To backup what Skeltron is noting, often as a designer you are interested in the deflection after something is built, some of the loads are built in and do not contribute the effects that might be perceived at the SLS. For example for a roof the deflection the users will see or feel due to wind is simply the wind load in isolation, how much it sagged under its own self weight is somewhat irrelevant as you are talking about relative deflection being noted vs absolute deflections as far as what is perceived by the observer. Same can apply to concrete slabs, for example if a composite slab is screeded level, then the user might only really sees the additional deflection due to applied SDL and LL. Therefore you need to understand the effect you are looking at for SLS and derive an appropriate load case or loading scenario for each effect you might be looking at, for example:-
1) is it a 'visual' thing like a column swaying over under wind or earthquake
2) is it a 'felt' thing like vibration of a floor
.
3) is it a prevention of damage or loss of serviceability thing (for example too much deflection might cause a serviceability issue with respect to watertightness, too wide a cracks in reinforced concrete might cause a durability issue).

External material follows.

Calculations on V5Cu (Cmmm) with MACE-MPA-0 (machine-learned potential) yield a shear modulus (VRH average) of 53.83 GPa, a Young's modulus E in the Hill approximation of 144.9 GPa, a Poisson's ratio (Hill) of 0.346, a longitudinal wave speed c_L in a polycrystal of 5.812 km s⁻¹, a polycrystalline shear wave velocity of 2.821 km s⁻¹ and an elastic Debye temperature θ_D of 401.1 K.

Calculations on a (100) film of Rb2CdF2Cl2 (about 9 Å thick (on the ordered crystal's own axes)) with r2SCAN meta-GGA yield an ionisation energy of 6.40 eV.

With HSE06 hybrid DFT, we obtain for Cu-site Cd (Cd(Cu)) in L12 PtCu3 (sublattice concentration 1/24) a substitution energy of -0.25 eV.

With DFT (PBEsol), we obtain for the Nb5Ir4Pd (101) surface (P4/mmm) (5.6 Å thick) an E_surf of 3.02 J m-2.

Similarly the limits to apply to each effect may also differ, for example different deflection limits apply often to different loading, for example short or long term deflection limits.
AISC design guide 3 has a number of tables such as outlined below that shows some appropriate limits and also the associated loading to consider. Many standards and codes around the world have similar guidance which is equally applicable to other regions given all buildings share similar construction forms and techniques.
Edit, due to the lack of loadfactors over 1.0, the SLS load should always be less than the ULS load.